Proof. The proof of this theorem is a slight refinement of the method used in Section: Linear combinations , and, incidentally, it proves something more than the theorem states. Let $𝒳=\{x_1,\dots ,x_n\}$ and $𝒴=\{y_1,\dots ,y_m\}$ be two finite sets of vectors, each with one of the two defining properties of a basis; i.e., we assume that every vector in $𝒱$ is a linear combination of the $x$ ’s (but not that the $x$ ’s are linearly independent), and we assume that the $y$ ’s are linearly independent (but not that every vector is a linear combination of them). We may apply the theorem of Section: Linear combinations , just as above, to the set $𝒮$ of vectors $$y_m,x_1,\dots ,x_n$$ Again we know that every vector is a linear combination of vectors of $𝒮$ and that $𝒮$ is linearly dependent.
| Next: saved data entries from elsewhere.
Relaxed structures: Sc2TeSe

One point defect at a time was put into Sc2TeSe: Te vacancy; Se interstitial; Te interstitial. The perfect cell has 28 atoms. Its lattice was held, and the atoms relaxed.

Sc2TeSe (R-3m), relaxed in r2SCAN:
{"group": "R-3m", "cell": {"a": 4.001, "c": 19.776}, "sites": [["Sc", "6c", 0, 0, 0.2366], ["Se", "3b", 0, 0, 0.5], ["Te", "3a", 0, 0, 0]]}

Sc2TeSe (R-3m), relaxed in PBEsol:
{"group": "R-3m", "cell": {"a": 3.943, "c": 19.582}, "sites": [["Sc", "6c", 0, 0, 0.2366], ["Se", "3b", 0, 0, 0.5], ["Te", "3a", 0, 0, 0]]}

A neutral Te vacancy in Sc2TeSe (R-3m), 28-atom cell, relaxed in r2SCAN:
{"group": "R-3", "cell": {"a": 10.586, "c": 19.776}, "sites": [["Sc", "6c", 0, 0, 0.2347], ["Sc", "18f", 0.0413, 0.8121, 0.9051], ["Sc", "18f", 0.0524, 0.8153, 0.4293], ["Se", "3b", 0, 0, 0.5], ["Se", "18f", 0.0423, 0.8018, 0.1666], ["Te", "18f", 0.0528, 0.8104, 0.6678]]}

A neutral Te vacancy in Sc2TeSe (R-3m), 28-atom cell, relaxed in PBEsol:
{"group": "R-3", "cell": {"a": 10.431, "c": 19.582}, "sites": [["Sc", "6c", 0, 0, 0.2358], ["Sc", "18f", 0.0423, 0.2341, 0.9048], ["Sc", "18f", 0.0525, 0.2381, 0.4293], ["Se", "3b", 0, 0, 0.5], ["Se", "18f", 0.0429, 0.2389, 0.1658], ["Te", "18f", 0.052, 0.2414, 0.6676]]}

A neutral Se interstitial in Sc2TeSe (R-3m), 28-atom cell, relaxed in r2SCAN:
29
Lattice="-2.0006 5.7752 -6.592 -6.0017 1.155 6.592 4.0012 4.6201 6.592" pbc="T T T"
Sc -1.966 5.696 -1.931
Te -1.943 3.355 0.01
Te -0.072 6.682 0.024
Te -3.79 6.987 0.002
Se 0.967 9.626 0.373
Sc -3.969 4.697 1.784
Sc -2.195 1.031 1.914
Sc 0.023 4.543 1.982
Sc 1.931 7.8 2.002
Sc -1.956 8.151 1.967
Sc -5.695 8.359 1.973
Se -6.028 5.939 3.042
Se -0.092 2.148 3.148
Se -4.031 2.435 3.159
Se -2.006 5.785 3.292
Se 0.079 9.081 3.41
Se 2.022 5.641 3.522
Se -3.873 9.437 3.495
Sc -5.944 3.769 4.508
Sc -2.036 3.425 4.623
Sc -4.038 7.007 4.621
Sc -1.714 10.499 4.614
Sc 1.718 3.24 4.708
Sc -0.037 6.84 4.809
Te -5.118 1.821 6.292
Te -0.224 4.581 6.596
Te -3.941 4.839 6.565
Te -2.049 8.205 6.562
Sc -2.038 5.862 8.518

A neutral Se interstitial in Sc2TeSe (R-3m), 28-atom cell, relaxed in PBEsol:
29
Lattice="-1.9713 5.6907 -6.5274 -5.9139 1.1381 6.5274 3.9426 4.5525 6.5274" pbc="T T T"
Sc -1.928 5.608 -1.924
Te -1.896 3.313 0.014
Te -0.073 6.572 0.032
Te -3.726 6.892 -0.002
Se 0.947 9.456 0.365
Sc -3.904 4.619 1.756
Sc -2.179 1.017 1.875
Sc -5.58 8.266 1.943
Sc 0.034 4.486 1.985
Sc 1.905 7.65 1.992
Sc -1.94 8.031 1.961
Se -5.947 5.866 2.96
Se -0.096 2.099 3.084
Se -3.978 2.395 3.142
Se -1.976 5.701 3.261
Se 0.085 8.951 3.358
Se 2.003 5.543 3.539
Se -3.812 9.32 3.499
Sc -5.856 3.747 4.455
Sc -2.002 3.376 4.567
Sc -3.99 6.897 4.555
Sc -1.664 10.344 4.586
Sc 1.662 3.164 4.671
Sc -0.039 6.753 4.774
Te -5.046 1.813 6.236
Te -0.233 4.508 6.536
Te -3.889 4.778 6.493
Te -2.035 8.084 6.491
Sc -2.016 5.781 8.443

A neutral Te interstitial in Sc2TeSe (R-3m), 28-atom cell, relaxed in r2SCAN:
29
Lattice="-2.0006 5.7752 -6.592 -6.0017 1.155 6.592 4.0012 4.6201 6.592" pbc="T T T"
Sc -1.582 5.936 -1.671
Te -4.188 6.827 -0.27
Te -1.854 3.712 0.124
Te 0.146 7.016 0.259
Sc -2.456 7.883 1.623
Sc -2.149 1.634 1.819
Sc -3.926 4.683 1.829
Sc -6.087 8.079 1.786
Sc 0.051 4.568 2.016
Te -0.955 9.708 2.951
Se -0.046 2.232 3.321
Se 2.159 5.548 3.251
Se -2.015 5.836 3.273
Se -5.775 5.889 3.256
Se -4.204 9.174 3.286
Se -4.176 2.521 3.368
Se 1.28 8.552 3.764
Sc -2.053 3.52 4.633
Sc -6.216 3.643 4.698
Sc 0.083 6.492 4.71
Sc 1.905 3.347 4.755
Sc -3.95 6.993 4.82
Sc -2.551 10.665 4.88
Te -1.717 8.03 6.379
Te -0.1 4.451 6.514
Te -4.018 4.631 6.586
Te 3.701 4.682 6.808
Sc -3.489 9.017 8.268
Sc -1.836 5.673 8.435

A neutral Te interstitial in Sc2TeSe (R-3m), 28-atom cell, relaxed in PBEsol:
29
Lattice="-1.9713 5.6907 -6.5274 -5.9139 1.1381 6.5274 3.9426 4.5525 6.5274" pbc="T T T"
Sc -1.529 5.905 -1.641
Te -4.142 6.675 -0.334
Te -1.831 3.67 0.054
Te 0.162 6.956 0.29
Sc -2.448 7.704 1.557
Sc -2.176 1.631 1.747
Sc -5.953 7.881 1.733
Sc -3.853 4.624 1.82
Sc 0.055 4.525 1.97
Te -0.993 9.555 2.89
Se -0.043 2.194 3.225
Se 2.124 5.509 3.231
Se -4.148 9.054 3.21
Se -4.089 2.461 3.33
Se -5.701 5.736 3.293
Se -1.943 5.777 3.287
Se 1.164 8.543 3.706
Sc -2.014 3.458 4.585
Sc 1.871 3.322 4.698
Sc -6.028 3.46 4.75
Sc 0.181 6.42 4.742
Sc -3.911 6.918 4.778
Sc -2.575 10.493 4.847
Te -1.679 7.944 6.299
Te -0.113 4.363 6.475
Te -3.939 4.563 6.533
Te 3.608 4.578 6.793
Sc -3.405 8.866 8.245
Sc -1.846 5.659 8.326
Relaxed structures from a DFT study of these cases:
- Fe (Im-3m)
- pseudomorphic Fe on Os(0001)

They can include metastable forms and reference structures, such as a clean host or a free molecule. Learned potentials proposed many of the starting structures, and made any amorphous part.

Whole layers (FeOs8, net moment 3 μB), relaxed in r2SCAN+rVV10 with the first 2 atoms held:
9
Lattice="2.7307 0 0 1.3654 2.3649 0 0 0 37.1" pbc="T T F"
Os 0 0 2
Os 2.731 1.577 4.155
Os 2.73 0 6.297
Os 2.73 1.577 8.466
Os 2.73 0.001 10.618
Os 2.73 1.577 12.77
Os 2.729 0.001 14.925
Os 2.729 1.577 17.057
Fe 2.728 0.001 19.142

Whole layers (FeOs8, net moment 3.1 μB), relaxed in r2SCAN+rVV10 with the first 2 atoms held:
9
Lattice="2.7307 0 0 1.3654 2.3649 0 0 0 37.1" pbc="T T F"
Os 0 0 2
Os 2.731 1.577 4.155
Os 2.731 0.001 6.298
Os 2.731 1.578 8.463
Os 2.731 0.002 10.616
Os 2.731 1.579 12.777
Os 2.731 0.003 14.917
Os 2.731 1.58 17.055
Fe 1.365 0.79 19.196

Whole layers (FeOs8, net moment 2.4 μB), relaxed in PBEsol with the first 2 atoms held:
9
Lattice="2.7284 0 0 1.3642 2.3629 0 0 0 37.0688" pbc="T T F"
Os 0 0 1.998
Os 2.728 1.575 4.151
Os 0 0 6.293
Os 2.729 1.576 8.462
Os 0.001 0.001 10.613
Os 2.729 1.576 12.765
Os 0.001 0.001 14.92
Os 2.73 1.577 17.06
Fe 0.002 0.002 19.064

Whole layers (FeOs8, net moment 2.5 μB), relaxed in rev-vdW-DF2 with the first 2 atoms held:
9
Lattice="2.7462 0 0 1.3731 2.3783 0 0 0 37.3107" pbc="T T F"
Os 0 0 2.011
Os 2.746 1.585 4.178
Os 0 0 6.333
Os 2.746 1.585 8.516
Os 0 0 10.68
Os 2.746 1.586 12.846
Os 2.746 0 15.014
Os 2.746 1.585 17.163
Fe 0 0.001 19.201

Whole layers (FeOs8, net moment 2.7 μB), relaxed in RPBE with the first 2 atoms held:
9
Lattice="2.7636 0 0 1.3818 2.3934 0 0 0 37.5471" pbc="T T F"
Os 0 0 2.024
Os 2.764 1.596 4.205
Os 0 0 6.372
Os 2.763 1.595 8.568
Os 1.381 2.393 10.744
Os 2.763 1.595 12.924
Os 4.144 2.393 15.105
Os 2.761 1.594 17.259
Fe 0.001 0 19.353

Whole layers (FeOs8, net moment 3.1 μB), relaxed in r2SCAN+rVV10 with the first 2 atoms held:
9
Lattice="2.7307 0 0 1.3654 2.3649 0 0 0 37.1" pbc="T T F"
Os 0 0 2
Os 2.731 1.577 4.155
Os 0.001 0 6.297
Os 2.731 1.577 8.466
Os 0 0 10.617
Os 2.731 1.576 12.77
Os 4.092 2.362 14.926
Os 2.724 1.572 17.055
Fe 0.229 0.131 19.145

Whole layers (Fe2Os8, net moment 5.7 μB), relaxed in r2SCAN+rVV10 with the first 2 atoms held:
10
Lattice="2.7307 0 0 1.3654 2.3649 0 0 0 37.1" pbc="T T F"
Os 0 0 2
Os 2.731 1.577 4.155
Os 0 0 6.297
Os 2.731 1.577 8.465
Os 0 0 10.617
Os 2.731 1.577 12.768
Os 0.001 0.001 14.922
Os 2.731 1.577 17.056
Fe 0 0 19.131
Fe 1.367 0.789 21.009

Whole layers (Fe2Os8, net moment 5.7 μB), relaxed in r2SCAN+rVV10 with the first 2 atoms held:
10
Lattice="2.7307 0 0 1.3654 2.3649 0 0 0 37.1" pbc="T T F"
Os 0 0 2
Os 2.731 1.577 4.155
Os 0 0 6.297
Os 2.731 1.577 8.466
Os 0.001 0 10.617
Os 2.732 1.577 12.769
Os 0.001 0.001 14.925
Os 2.732 1.577 17.053
Fe 0.001 0.001 19.143
Fe 2.732 1.578 21.055

Whole layers (Fe2Os8, net moment 5 μB), relaxed in PBEsol with the first 2 atoms held:
10
Lattice="2.7284 0 0 1.3642 2.3629 0 0 0 37.0688" pbc="T T F"
Os 0 0 1.998
Os 2.728 1.575 4.151
Os 0 0 6.293
Os 2.729 1.575 8.463
Os 0 0 10.613
Os 2.729 1.575 12.764
Os 0 0 14.923
Os 2.729 1.575 17.057
Fe 1.365 2.363 19.092
Fe 1.365 0.787 20.881

Whole layers (Fe2Os8, net moment 5.1 μB), relaxed in rev-vdW-DF2 with the first 2 atoms held:
10
Lattice="2.7462 0 0 1.3731 2.3783 0 0 0 37.3107" pbc="T T F"
Os 0 0 2.011
Os 2.746 1.585 4.178
Os 0 0 6.333
Os 2.746 1.585 8.516
Os 0 0 10.68
Os 2.747 1.585 12.844
Os 0 0 15.016
Os 2.747 1.585 17.163
Fe 1.374 2.378 19.218
Fe 1.373 0.793 21.028

Whole layers (Fe2Os8, net moment 5.3 μB), relaxed in RPBE with the first 2 atoms held:
10
Lattice="2.7636 0 0 1.3818 2.3934 0 0 0 37.5471" pbc="T T F"
Os 0 0 2.024
Os 2.764 1.596 4.205
Os 2.763 0 6.372
Os 2.763 1.596 8.568
Os 2.763 0.001 10.744
Os 2.762 1.596 12.922
Os 2.762 0.001 15.105
Os 2.762 1.596 17.263
Fe 2.762 0.001 19.355
Fe 1.38 0.799 21.229

Whole layers (Fe3Os8, net moment 8.5 μB), relaxed in r2SCAN+rVV10 with the first 2 atoms held:
11
Lattice="2.7307 0 0 1.3654 2.3649 0 0 0 37.1" pbc="T T F"
Os 0 0 2
Os 2.731 1.577 4.155
Os 0 0 6.296
Os 2.731 1.577 8.465
Os 0 0 10.618
Os 2.731 1.577 12.769
Os 0 0 14.923
Os 2.731 1.577 17.058
Fe 1.366 2.365 19.134
Fe 1.365 0.788 21.06
Fe 2.73 1.576 22.975

Whole layers (Fe3Os8, net moment 7.6 μB), relaxed in PBEsol with the first 2 atoms held:
11
Lattice="2.7284 0 0 1.3642 2.3629 0 0 0 37.0688" pbc="T T F"
Os 0 0 1.998
Os 2.728 1.575 4.151
Os 1.364 2.362 6.293
Os 2.729 1.575 8.463
Os 1.365 2.362 10.614
Os 2.73 1.575 12.762
Os 1.365 2.362 14.923
Os 2.729 1.575 17.063
Fe 1.365 2.363 19.083
Fe 1.365 0.787 20.97
Fe 2.729 1.575 22.815

Whole layers (Fe3Os8, net moment 7.7 μB), relaxed in rev-vdW-DF2 with the first 2 atoms held:
11
Lattice="2.7462 0 0 1.3731 2.3783 0 0 0 37.3107" pbc="T T F"
Os 0 0 2.011
Os 2.746 1.585 4.178
Os 2.746 0 6.332
Os 2.745 1.586 8.516
Os 2.745 0.001 10.681
Os 2.745 1.587 12.843
Os 2.745 0.001 15.015
Os 2.744 1.587 17.168
Fe 2.745 0.001 19.209
Fe 1.372 0.794 21.113
Fe 2.744 1.587 22.98

Whole layers (Fe3Os8, net moment 8 μB), relaxed in RPBE with the first 2 atoms held:
11
Lattice="2.7636 0 0 1.3818 2.3934 0 0 0 37.5471" pbc="T T F"
Os 0 0 2.024
Os 2.764 1.596 4.205
Os 2.763 0 6.372
Os 2.763 1.596 8.569
Os 2.763 0.001 10.746
Os 2.763 1.596 12.922
Os 2.762 0.001 15.106
Os 2.763 1.596 17.268
Fe 2.762 0.001 19.353
Fe 1.38 0.799 21.313
Fe 2.761 1.597 23.243

Whole layers (FeOs8, net moment 2.7 μB), relaxed in r2SCAN+rVV10 with the first 2 atoms held:
9
Lattice="2.7307 0 0 1.3654 2.3649 0 0 0 37.1" pbc="T T F"
Os 0 0 2
Os 2.731 1.577 4.155
Os 0 0 6.295
Os 2.731 1.577 8.464
Os 0 0 10.625
Os 2.731 1.577 12.77
Os 0 0 14.896
Fe 2.73 1.577 17.026
Os 2.73 0 19.006

Whole layers (FeOs8, net moment 2.9 μB), relaxed in r2SCAN+rVV10 with the first 2 atoms held:
9
Lattice="2.7307 0 0 1.3654 2.3649 0 0 0 37.1" pbc="T T F"
Os 0 0 2
Os 2.731 1.577 4.155
Os 0 0 6.295
Os 2.731 1.577 8.465
Os 0 0 10.625
Os 2.731 1.577 12.768
Os 0 0 14.901
Fe 2.731 1.577 17.013
Os 1.365 0.788 18.988

Whole layers (FeOs8, net moment 1.6 μB), relaxed in PBEsol with the first 2 atoms held:
9
Lattice="2.7284 0 0 1.3642 2.3629 0 0 0 37.0688" pbc="T T F"
Os 0 0 1.998
Os 2.728 1.575 4.151
Os 0 0 6.291
Os 2.728 1.575 8.459
Os 0 0 10.618
Os 2.728 1.575 12.763
Os 0 0 14.896
Fe 2.728 1.576 16.977
Os 1.364 0.788 18.91

Whole layers (FeOs8, net moment 1.8 μB), relaxed in rev-vdW-DF2 with the first 2 atoms held:
9
Lattice="2.7462 0 0 1.3731 2.3783 0 0 0 37.3107" pbc="T T F"
Os 0 0 2.011
Os 2.746 1.585 4.178
Os 0 0 6.331
Os 2.746 1.585 8.513
Os 0 0 10.686
Os 2.746 1.585 12.843
Os 0 0 14.99
Fe 2.746 1.585 17.085
Os 1.373 0.793 19.037

Whole layers (FeOs8, net moment 2.1 μB), relaxed in RPBE with the first 2 atoms held:
9
Lattice="2.7636 0 0 1.3818 2.3934 0 0 0 37.5471" pbc="T T F"
Os 0 0 2.024
Os 2.764 1.596 4.205
Os 0 0 6.371
Os 2.764 1.595 8.568
Os 0 0 10.752
Os 2.764 1.595 12.923
Os 0 0 15.081
Fe 2.764 1.595 17.215
Os 1.382 0.798 19.203
Relaxed point defects in As2O5 (P212121)

Each is one defect in a periodic cell, named by the atoms that it adds and removes. Nearby atoms may have rearranged, and its site needn't be the most stable one. Unless it was free, the lattice is the bulk crystal's, which may come from another functional.

One interstitial H atom (As24HO60, charge +1), loosely relaxed in r2SCAN+rVV10:
85
Lattice="-4.6367 8.3884 0 -4.6367 0 -8.6885 -9.2735 -8.3884 0" pbc="T T T"
O -14.108 -4.193 -8.455
O -9.507 -4.156 -8.49
O -9.478 4.193 -8.512
O -16.625 -2.715 -8.432
O -11.961 -2.699 -8.372
O -11.994 5.701 -8.41
As -15.674 -1.296 -7.837
As -11.028 -1.274 -7.812
As -6.398 -1.287 -7.837
O -14.799 0.187 -7.17
O -10.15 0.198 -7.152
O -5.508 0.195 -7.164
As -14.42 -3.941 -6.797
As -9.748 -3.908 -6.827
As -9.779 4.441 -6.84
O -10.868 -5.157 -6.592
O -14.931 -2.342 -6.51
O -10.254 -2.317 -6.502
O -12.298 -0.992 -6.507
O -7.65 -0.991 -6.514
O -12.91 1.865 -6.52
O -8.255 1.854 -6.513
O -10.879 3.204 -6.547
O -6.247 3.209 -6.525
O -10.26 6.05 -6.547
O -7.668 7.41 -6.512
O -12.968 -6.484 -6.435
As -8.747 0.247 -6.212
As -13.393 0.254 -6.235
As -4.126 0.259 -6.2
O -8.377 -4.001 -5.855
O -8.395 4.379 -5.873
O -13.036 -3.999 -5.808
As -12.04 -5.441 -5.273
As -12.125 2.902 -5.214
As -7.511 2.909 -5.217
O -11.183 -6.862 -4.658
O -11.17 1.496 -4.661
O -6.492 1.514 -4.668
O -13.677 0.014 -4.565
O -9.004 0.022 -4.538
O -4.374 0.053 -4.515
O -11.291 -4.213 -4.157
O -8.857 -5.71 -4.05
O -11.336 4.159 -4.148
O -6.71 4.156 -4.148
O -8.84 2.673 -4.031
O -4.198 2.709 -3.941
As -9.803 -7.122 -3.495
As -9.825 1.276 -3.486
As -5.268 1.203 -3.425
H -3.948 3.181 -3.081
O -6.102 8.205 -2.858
O -10.709 -0.208 -2.838
O -6.129 -0.242 -2.819
As -10.992 -4.452 -2.481
As -6.439 -4.456 -2.476
As -6.506 3.931 -2.47
O -10.58 -6.073 -2.184
O -5.371 -3.193 -2.171
O -12.614 -1.878 -2.202
O -3.33 -1.863 -2.181
O -13.205 0.963 -2.171
O -10.597 2.322 -2.182
O -5.989 2.322 -2.161
O -5.37 5.144 -2.191
O -9.988 -3.176 -2.126
O -7.96 -1.886 -2.148
O -8.582 0.98 -2.147
O -3.977 0.963 -2.136
As -12.105 -0.278 -1.89
As -2.836 -0.261 -1.875
As -7.516 -0.277 -1.839
O -3.237 3.984 -1.698
O -7.845 -4.394 -1.531
O -7.888 3.995 -1.523
As -4.101 -2.893 -0.865
As -4.098 5.478 -0.887
As -8.686 -2.925 -0.822
O -9.647 -1.519 -0.265
O -5.035 -1.485 -0.291
O -5.046 6.878 -0.321
O -11.826 -0.048 -0.22
O -7.195 -0.019 -0.187
O -2.541 -0.014 -0.213

One interstitial H atom (As24HO60, charge -1), loosely relaxed in r2SCAN+rVV10:
85
Lattice="-4.6367 8.3884 0 -4.6367 0 -8.6885 -9.2735 -8.3884 0" pbc="T T T"
O -11.923 5.652 -8.453
O -14.051 -4.162 -8.362
O -9.48 -4.168 -8.421
O -16.567 -2.695 -8.422
O -11.906 -2.685 -8.41
O -9.466 4.193 -8.401
H -13.285 -7.588 -8.1
As -10.999 -1.242 -7.879
As -15.674 -1.263 -7.817
As -6.446 -1.303 -7.792
O -14.792 0.255 -7.214
O -10.183 0.266 -7.227
As -9.781 -3.866 -6.765
O -5.841 0.058 -6.837
As -9.812 4.456 -6.753
As -14.386 -3.864 -6.711
O -7.917 -1.101 -6.695
O -12.311 -0.927 -6.604
As -4.143 0.465 -6.643
O -7.674 7.496 -6.591
O -14.941 -2.269 -6.47
O -10.295 -2.263 -6.505
O -12.943 1.923 -6.513
O -8.26 1.9 -6.548
O -10.885 3.189 -6.484
O -6.264 3.31 -6.489
O -10.39 6.01 -6.451
O -12.999 -6.22 -6.428
O -10.9 -5.062 -6.443
As -13.405 0.3 -6.266
As -8.767 0.292 -6.292
O -8.38 -3.956 -5.816
O -8.419 4.418 -5.796
O -13.052 -3.826 -5.672
As -12.156 2.921 -5.183
As -7.512 2.946 -5.185
As -12.172 -5.384 -5.114
O -4.318 0.207 -4.809
O -11.217 1.49 -4.651
O -6.584 1.547 -4.654
O -11.187 -6.816 -4.625
O -13.679 0.035 -4.602
O -9.026 0.024 -4.628
O -8.906 2.671 -4.062
O -11.355 4.149 -4.093
O -6.742 4.17 -4.065
O -8.86 -5.702 -4.01
O -11.321 -4.181 -4.034
O -4.224 2.763 -3.921
As -5.132 1.238 -3.634
As -9.839 -7.12 -3.502
As -9.829 1.24 -3.53
O -10.721 -0.281 -2.961
O -6.067 -0.276 -3.012
O -6.066 8.15 -2.884
As -11.065 -4.493 -2.377
As -6.44 -4.521 -2.432
As -6.417 3.833 -2.418
O -3.94 0.876 -2.251
O -12.634 -1.933 -2.189
O -7.938 -1.93 -2.185
O -13.197 0.909 -2.202
O -8.576 0.888 -2.228
O -10.599 2.248 -2.176
O -5.962 2.213 -2.197
O -7.941 6.439 -2.209
O -10.566 -6.104 -2.126
O -5.333 -3.288 -2.142
O -9.984 -3.245 -2.056
O -5.369 5.115 -2.071
As -12.085 -0.337 -1.967
As -7.415 -0.317 -1.99
As -2.826 -0.335 -1.932
O -7.825 -4.435 -1.466
O -7.833 3.914 -1.482
O -3.199 3.952 -1.447
As -4.051 -2.966 -0.858
As -8.68 -2.922 -0.799
As -4.077 5.451 -0.8
O -11.657 -0.048 -0.357
O -4.977 -1.522 -0.317
O -2.492 -0.054 -0.284
O -7.112 -0.03 -0.331
O -9.589 -1.519 -0.215
O -4.977 6.879 -0.174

Reasoning just as before, we obtain a set \mathcal{S}^{\prime} of vectors $$y_m,x_1,\dots ,x_{i-1},x_{i+1},\dots ,x_n$$ again with the property that every vector is a linear combination of vectors of \mathcal{S}^{\prime} . Now we write $y_{m-1}$ in front of the vectors of \mathcal{S}^{\prime} and apply the same argument. Continuing in this way, we see that the $x$ ’s will not be exhausted before the $y$ ’s, since otherwise the remaining $y$ ’s would have to be linear combinations of the ones already incorporated into $𝒮$ , whereas we know that the $y$ ’s are linearly independent. In other words, after the argument has been applied $m$ times, we obtain a set with the same property the $x$ ’s had, and this set differs from the set of $x$ ’s in that $m$ of them are replaced by $y$ ’s. This seemingly innocent statement is what we are after; it implies that $n\ge m$ . Consequently if both $𝒳$ and $𝒴$ are bases (so that they each have both properties), then $n\ge m$ and $m\ge n$ . ◻